Charles Williams (1797-1830), The Brazen Image Erected on a Pedestal Wrought by Himself, 1802. Hand-colored etching. Published by S W Fores, London. Graphic Arts (GAX) Rowlandson Collection. Gift of Dickson Q. Brown, Class of 1895.
This caricature shows a statue of William Pitt, the Younger (1759-1806), a British politician who, at the age of twenty-four, became the youngest Prime Minister of England. The yellow Pitt stands on a pedestal whose base reads: Increase of National debt 250-000-000. The stone under the statue says: Sic itur ad astra (thus you shall go to the stars), Income Tax. Smaller blocks are inscribed: Horse Duty, Tax on Beer, Tax on Malt, Additional House Tax, Additional Window Tax, Hat Duty, and so on. Pitt holds papers in his right hand marked ‘Budget” and at his left is a rudder decorated with a dolphin.

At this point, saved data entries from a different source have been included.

DFT results

Q: What does spline MEAM (force field) give for the (3 1 1) bcc tungsten surface (6.7 Å film)?
A: The surface energy σ is 3.57 J/m².
Measurements on W (Im-3m) find a mean surface energy of 2.9 J/m² (crystal-vapor).

Task: estimate the r2SCAN+D3(BJ) result for a (1 0 0)-oriented surface of stishovite (silica) [P42/mnm, No. 136] (6.4 Å film).
Answer: electron affinity 3.88 eV
Measurements on SiO2 (amorphous) find an electron affinity of 0.9 eV (298 K).

Q: What does HSE06 give for the (1 1 0) zincblende SiGe surface (4.0 Å film, hydrogen-capped)?
A: The electron affinity is 2.59 eV.

Task: estimate the SevenNet-0 (machine-learned potential) result for a neutral vacancy on the Ge sublattice (site 1 of 4) in Ge2SiN4 [Pm, No. 6] (42-atom cell, from the pure elements).
Answer: formation energy E_f 8.51 eV

Task: estimate the PBEsol+D3 result for an Al dopant on a Mg site (site 2 of 3) in MgZnO2 [P3m1, No. 156] (11.1% Al).
Answer: calculated widest band gap in the vicinity of the Fermi level 1.245 eV and calculated HOMO-LUMO energy gap ΔE_HL 0.000 eV
Measurements on Mg0.5Zn0.5O (alloy) find a band gap of 4.5 eV (film).

Task: estimate the PBE result for the (1 0 0) In3AsSb2 surface [I-4m2, No. 119] (6.9 Å film).
Answer: calculated VBM–CBM gap 0.31 eV

Task: estimate the WC result for the (1 1 0) fcc calcium surface [Fm-3m, No. 225] (17.4 Å film).
Answer: average DOS within approximately ±0.2 eV of the Fermi level 1.368 states/eV per atom

Task: estimate the WC result for the (1 1 1) Cu3Au-type PtCu3 surface (10.8 Å film) (remark: doubtful: it includes the strain energy of another functional's geometry).
Answer: surface energy σ 1.79 J/m²

Q: What does SevenNet-l3i5 (machine-learned potential) give for an O dopant on a C site (site 1 of 5) in Hf3Ta3BC5 [P1, No. 1] (1 in 15)?
A: The substitutional energy is -2.05 eV.

Task: estimate the PBEsol result for the (11-20) zinc germanium nitride surface [R3m, No. 160] (9.6 Å film).
Answer: electron affinity 5.03 eV

Task: estimate the rSCAN result for a sheet of YCl.
Answer: work function φ 4.68 eV

Q: What does r2SCAN give for an ultrathin sheet of HfSn3Te8?
A: The average DOS within approximately ±0.4 eV of the Fermi level is 0.399 states/eV per atom.

Task: estimate the PBEsol result for potassium aluminum molybdate [P-3m1, No. 164].
Answer: calculated VBM–CBM gap 3.98 eV

Task: estimate the PBEsol result for the (0 0 1) theta-alumina surface [C2/m, No. 12] (10.9 Å film).
Answer: surface energy σ 1.65 J/m²
As measured, Al2O3 (phase not stated) has a mean surface energy of 0.905 J/m² (face).

Q: What does LDA give for the (11-20) InGaNAs surface [P3m1, No. 156] (7.1 Å film)?
A: The average nearest-neighbor distance is 2.131 Å, the slab thickness between the outermost nuclei is 6.716 Å and the minimum nearest-neighbour distance is 1.885 Å.

Q: What does PBE give for a neutral vacancy on the Ni sublattice in V2CoNiSi2 [R3m, No. 160] (24-atom cell)?
A: The net spin magnetic moment per cell is 0.004 μB and the largest single-site spin moment (m_max) is 0.003 μB.

Q: What does PET-OMat-S (machine-learned potential) give for Zn4S3Te [P3m1, No. 156]?
A: The volume per atom is 22.4 Å3/atom.

Q: What does MACE-MPA-0 (machine-learned potential) give for cubic perovskite calcium stannate?
A: The longitudinal sound velocity v_l (polycrystalline) is 7.148 km s⁻¹, the v_t (polycrystal) is 4.035 km s⁻¹ and the Θ_D (elastic) is 561.8 K.
In experiments on CaSnO3 (orthorhombic, Pnma), the longitudinal speed of sound is 6.97 km/s (polycrystal). In experiments on CaSnO3 (perovskite structure, Pnma), the transverse speed of sound is 3.87 km/s (polycrystal).

Task: estimate the LDA result for a neutral Sc vacancy (site 2 of 2) in ScInN2 [P-1] (24-atom cell, from the pure elements) (remark: doubtful: it includes the strain energy of another functional's geometry).
Answer: formation energy E_f 9.60 eV

Q: What does PBEsol give for a neutral Li-on-P antisite defect in Li2Fe2PAs [P4mm, No. 99] (24-atom cell)?
A: The average DOS within approximately ±0.4 eV of the Fermi level is 0.527 states/eV per atom, the spin polarisation near the Fermi level is -28.58 %, the net spin magnetic moment per cell is 5.994 μB and the largest single-site spin moment (m_max) is 1.753 μB.

Task: estimate the MACE-MPA-0 (machine-learned potential) result for cadmium metastannate [R32, No. 155].
Answer: C44 45.90 GPa, ν (Hill average) 0.346, longitudinal sound velocity v_l (polycrystalline) 5.388 km s⁻¹, v_t (polycrystal) 2.611 km s⁻¹ and Θ_D (elastic) 368.1 K
In the lab, CdSnO3 (perovskite structure, Pnma) shows a longitudinal speed of sound of 6.33 km/s (polycrystal) and a transverse speed of sound of 3.38 km/s (polycrystal).

Q: What does PBEsol give for a neutral Ga self-interstitial in Ga2Al3AsSb4 [Cm, No. 8] (30-atom cell)?
A: The maximum host-atom displacement is 0.128 Å.

Task: estimate the SCAN result for silicon carbide [Iba2, No. 45] (remark: doubtful: it includes the strain energy of another functional's geometry).
Answer: formation enthalpy 0.43 eV per atom
In the lab, SiC (phase not stated) shows a formation enthalpy of -67 kJ/mol (298 K).

Task: estimate the PBE+D3(BJ) result for the (1 0 0) β-lithium sulfate surface [P21/c, No. 14] (8.1 Å film).
Answer: surface energy σ 0.49 J/m²

Task: estimate the PBEsol result for a neutral vacancy on the Be sublattice (site 1 of 5) in Be5CdO6 [Cm, No. 8] (36-atom cell, from the pure elements) (remark: doubtful: it includes the strain energy of another functional's geometry).
Answer: formation energy E_f 8.27 eV

Q: What does HSE06@PBE give for the (10-10) surface of wurtzite CdS [P63mc] (10.9 Å film)?
A: The ionization energy is 6.62 eV.
Experiment gives CdS (P63mc) an ionisation energy of 7.26 eV (photoemission).

Q: What does PBE give for a Pd dopant on an Ir site in Ba2CaIrO6 [Fm-3m, No. 225] (1 in 4) (remark: not the ground state)?
A: The spin polarisation near the Fermi level is 25.71 %.

Q: What does MACE-MPA-0 (machine-learned potential) give for Nb2CN [P4/mmm, No. 123]?
A: The ω_max(Γ) of the simulation cell is 529.8 cm^-1.

Q: What does r2SCAN give for a neutral interstitial C atom in delta-hafnium nitride (32-atom cell)?
A: The maximum host-atom displacement is 1.389 Å.

Q: What does r2SCAN give for lanthanum hexaboride [Pm-3m, No. 221] (remark: doubtful: it includes the strain energy of another functional's geometry)?
A: The formation enthalpy is -0.62 eV per atom.
Experimentally, it has a formation enthalpy of -400.4 kJ/mol (298 K, solution calorimetry in Pt).

Task: estimate the revTPSS result for a sheet of Sn4Se3S5 (remark: doubtful).
Answer: ionization energy 6.38 eV

Q: What does PBEsol give for a (10-10) film of PtSn (about 7 Å thick, with Ge for the outermost Sn) (remark: doubtful)?
A: The work function φ is 4.61 eV.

To the left of the statue stands Charles James Fox (1749-1806), a prominent British Whig statesman and the arch-rival of Pitt. With him is the playwright Richard Brinsley Sheridan (1751-1816) who was also a Member of Parliament aligned with the British Whig Party. Fox says: “That Brass countenance of his never shone with more conspicuous confidence, one would think he was in the very [?] of proposing a new Tax.” Sheridan says: “There’s a Monument of Integrity, his Works not only follow, but support him, Nebuchadnazzars Brazen Image was nothing to it, Nor his people half so Idolatrous.”
The opposite pair is John Bull (the personification of England) and his wife Hibernia. He says: “Odzooks there’s the dear Image - , the promoter of our Union, and I suppose that there Writing there, is the account of all his wonderfull Works”. She says: “Why Mr Bull I thought he was the greatest Man we ever had, but its all Bodder, why by St Patrick, Mr OBrien (the Irish Giant) [i.e. Patrick Cotter] would make Six of him.”